Top of Given passage

By reshaping functions and inventing new experiences, enterprises can harness the full potential of AI to transform marketing, sales, and service—unlocking both immediate efficiencies and long-term strategic advantages.

To fully realize the benefits of AI transformation, leaders in marketing, sales, and service should take the following steps:

  1. Set a Bold Ambition: Establish clear, ambitious goals that focus on creating maximum value. Identify significant opportunities to reduce costs or address operational pain points.
  2. Support Your Team: Many marketing, sales, and service functions still need to provide the necessary upskilling and change management support. As efforts evolve, organizations must intensify these initiatives to help their workforce adapt to new ways of working.
  3. Make Leaders the Face of Change: Leaders must actively use GenAI in their daily work to inspire their teams. By modeling desired behaviors and participating in AI initiatives, leaders demonstrate their commitment to transformation.

Bottom of Given passage

◆ What the task requires ◆
According to the passage on AI transformation in marketing, sales, and service, what must leaders actively use in their daily work to inspire their teams?

Top of Recorded data

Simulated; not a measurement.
{"formula": "Y2CSe", "space_group": "R-3m", "property": "effective masses", "method": {"name": "r²SCAN without spin–orbit coupling or phonons, as the bare bands' conductivity masses, averaged over each edge's carriers at 300 K", "program": "The DFT code and BoltzTraP2 26.3.1", "known_error": "Our tests don't cover masses that fail their checks, or that are from a gap under 0.1 eV."}, "notes": ["Carrier masses, by BoltzTraP2 on the DFT code's bands in r²SCAN without spin–orbit coupling, whose gap is 0.10 eV. They are averaged over the carriers in all of a band edge's valleys at 300 K, with one relaxation time. Below, k is in the reciprocal axes of the conventional cell. The figures in these notes are only a guide, and aren't given as values."], "caution": "Some of these results are doubtful; see the notes after them.", "structure": {"cell": {"a": 3.77, "c": 19.7}, "sites": [["Y", "6c", 0, 0, 0.2658], ["C", "3a", 0, 0, 0], ["Se", "3b", 0, 0, 0.5]], "relaxed_in": "r²SCAN", "starting_structure": "a calculated one from the Alexandria database"}, "values": {"electron_mass_mₑ": null, "hole_mass_mₑ": null}, "ground_state": {"method": "r²SCAN", "program": "dft", "energy_above_hull_meV_per_atom": 0, "magnetic_order": "none"}, "notes_on_the_results": {"notes": ["Electrons, whose edge lies at the zone-boundary point k = (0, 0.5, 1): 0.18 mₑ in the ab plane and 0.28 along c, with a harmonic mean of 0.21. Their density-of-states mass, with all bands and valleys, is 0.63 mₑ. At the edge's own wavevector, the next band lies 3.73 eV higher. Among the states within 0.1 eV of the edge, that vertical distance falls to about 3.47 eV.", "Holes, whose edge lies at Γ: 0.37 mₑ in the ab plane and 0.43 along c, with a harmonic mean of 0.39. Their density-of-states mass, with all bands and valleys, is 0.64 mₑ. Two bands meet at the edge.", "With a gap under 0.1 eV the masses are unsure, since a slight error in the levels could close it, or change a light mass greatly.", "The remaining notes are on the crystal's structure and ground state.", "In r²SCAN, a gap as narrow as this crystal's is often half the real one, or less."]}, "run_times": {"this_property": ["r²SCAN single point with band energies, 5 runs (4 atoms, 578 k-points): from 7 s (bands at 155 k-points) to 15 s (bands at 320 k-points) on 4 vCPUs (AMD EPYC), summing to 48 s.", "BoltzTraP2, band interpolation and Boltzmann transport (4 atoms, 3 bands, 457 irreducible k-points): 11 s on 4 vCPUs (AMD EPYC).", "Together these used 3.9 vCPU-minutes."]}}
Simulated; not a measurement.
{"formula": "Ni5Zn", "space_group": "Cmmm", "property": "Bader charges", "method": {"name": "r²SCAN, with Bader's analysis of the density", "program": "our DFT code", "known_error": "In our tests on over 100 crystals, our DFT code's and VASP's mean charges of an element differed by 0.01 e in the median, and by about 0.3 e at most, in perchlorates, where our DFT code's match a calculation with all the electrons."}, "notes": ["A Bader charge is not an oxidation state: in a salt it's usually smaller, and in an alloy it also counts how the atoms share the space.", "Our own script averages the atoms' charges, and gives any maximum of the density on a bond between two like atoms of a non-metal or metalloid to those atoms.", "Electrons between the atoms, as in an electride, count as an atom's unless the density has a maximum there.", "The remaining notes are on the crystal's structure and ground state.", "r²SCAN can give a metal moments that are too large, or that the real one lacks, and can choose the wrong order."], "structure": {"cell": {"a": 3.515, "b": 10.533, "c": 3.514}, "sites": [["Ni", "2a", 0, 0, 0], ["Ni", "4i", 0, 0.3307, 0], ["Ni", "4j", 0, 0.1692, 0.5], ["Zn", "2c", 0.5, 0, 0.5]], "relaxed_in": "r²SCAN", "starting_structure": "a calculated one from the Alexandria database"}, "values": {"mean_charges_e": {"Ni": -0.06, "Zn": 0.31}, "mean_basin_volumes_Å3": {"Ni": 10.9, "Zn": 10.4}}, "ground_state": {"method": "r²SCAN", "program": "our DFT code", "energy_above_hull_meV_per_atom": 17, "magnetic_order": "ferromagnetic"}, "run_times": {"this_property": ["Our DFT code, r²SCAN single point with Bader charges (6 atoms, 1,344 k-points, spin-polarised): 92 s on 4 vCPUs (AMD EPYC)."]}}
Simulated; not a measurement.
{"formula": "K5AtCl4", "space_group": "R-3m", "property": "spin–orbit splittings at the band edges", "method": {"name": "r²SCAN with spin–orbit coupling", "program": "dft", "known_error": "In our tests on 11 semiconductors with no atom heavier than tellurium, r²SCAN's split-off energies were typically 5% under the measured ones (in Carrier and Wei, arXiv:cond-mat/0403409), while its gaps are usually too narrow, and its spin splittings have had only one test against measurement (Sakano et al., arXiv:1205.3005)."}, "notes": ["The bands, and so the gap, were made self-consistent with spin–orbit coupling, with no atom moved.", "The crystal has an inversion, which with time reversal keeps every level twofold, so no band's spins are split.", "The remaining notes are on the crystal's structure and ground state.", "Nearly all the compounds of At from which the hull is built are copies of like elements' compounds, so a missing competing phase is likelier than usual.", "Spin–orbit coupling, left out unless a result names it, is strong in At. In our r²SCAN tests it raised four astatides' formation energies by 0.2 eV per At atom, lowered KAtF₄'s by as much, and narrowed the astatides' gaps by up to 0.9 eV.", "The gap in r²SCAN+rVV10 is typically 20 to 30% too narrow, by our tests.", "With spin–orbit coupling a gap in r²SCAN+rVV10 is usually too narrow, so it needn't be nearer the real one than the gap without."], "structure": {"cell": {"a": 4.539, "c": 55.701}, "sites": [["K", "3a", 0, 0, 0], ["K", "6c", 0, 0, 0.2084], ["K", "6c", 0, 0, 0.3957], ["At", "3b", 0, 0, 0.5], ["Cl", "6c", 0, 0, 0.0936], ["Cl", "6c", 0, 0, 0.3022]], "relaxed_in": "r²SCAN+rVV10", "starting_structure": "a guess, made by putting other elements into another crystal's structure, with its cell estimated from like compounds, by learned potentials and a fit to DFT's volumes"}, "values": {"r²SCAN_gap_without_the_coupling_eV": 3.47, "r²SCAN_gap_with_the_coupling_eV": 2.6, "valence_top_at": "Γ", "conduction_bottom_at": "Γ", "valence_spin_splitting_meV": 0, "valence_spin_splitting_coefficient_α_eV_Å": 0, "conduction_spin_splitting_meV": 0, "conduction_spin_splitting_coefficient_α_eV_Å": 0}, "ground_state": {"method": "r²SCAN+rVV10", "program": "dft", "energy_above_hull_meV_per_atom": 16, "magnetic_order": "none"}, "notes_on_the_results": {"notes": ["Without the coupling, the valence edge at Γ has three levels within 1.40 eV. With it, the second pair of levels there lies 1.04 eV lower than the first, and the third 3.16 eV lower. The closest fit to one threefold level has a split-off energy of 2.35 eV. That doesn't count as a value, since levels so far apart may be unrelated, and fit by chance.", "Without the coupling, the conduction edge isn't a threefold level that lies clear of the other bands, so it gets no split-off energy."]}, "run_times": {"this_property": ["r²SCAN single point, 2 runs (10 atoms): 6 s (25 k-points) and 16 s (128 k-points) on 4 vCPUs (Intel Xeon).", "r²SCAN single point with band energies, 2 runs (10 atoms, 25 k-points): 8 s (bands at 35 k-points) and 8 s (bands at 8 k-points) on 4 vCPUs.", "r²SCAN+SOC single point with band energies (10 atoms, 25 k-points, with a search for the band edges over many further k-points): 49 s on 16 vCPUs (AMD EPYC).", "Together these used 16 vCPU-minutes."]}}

Bottom of Recorded data

◆ Final answer ◆
GenAI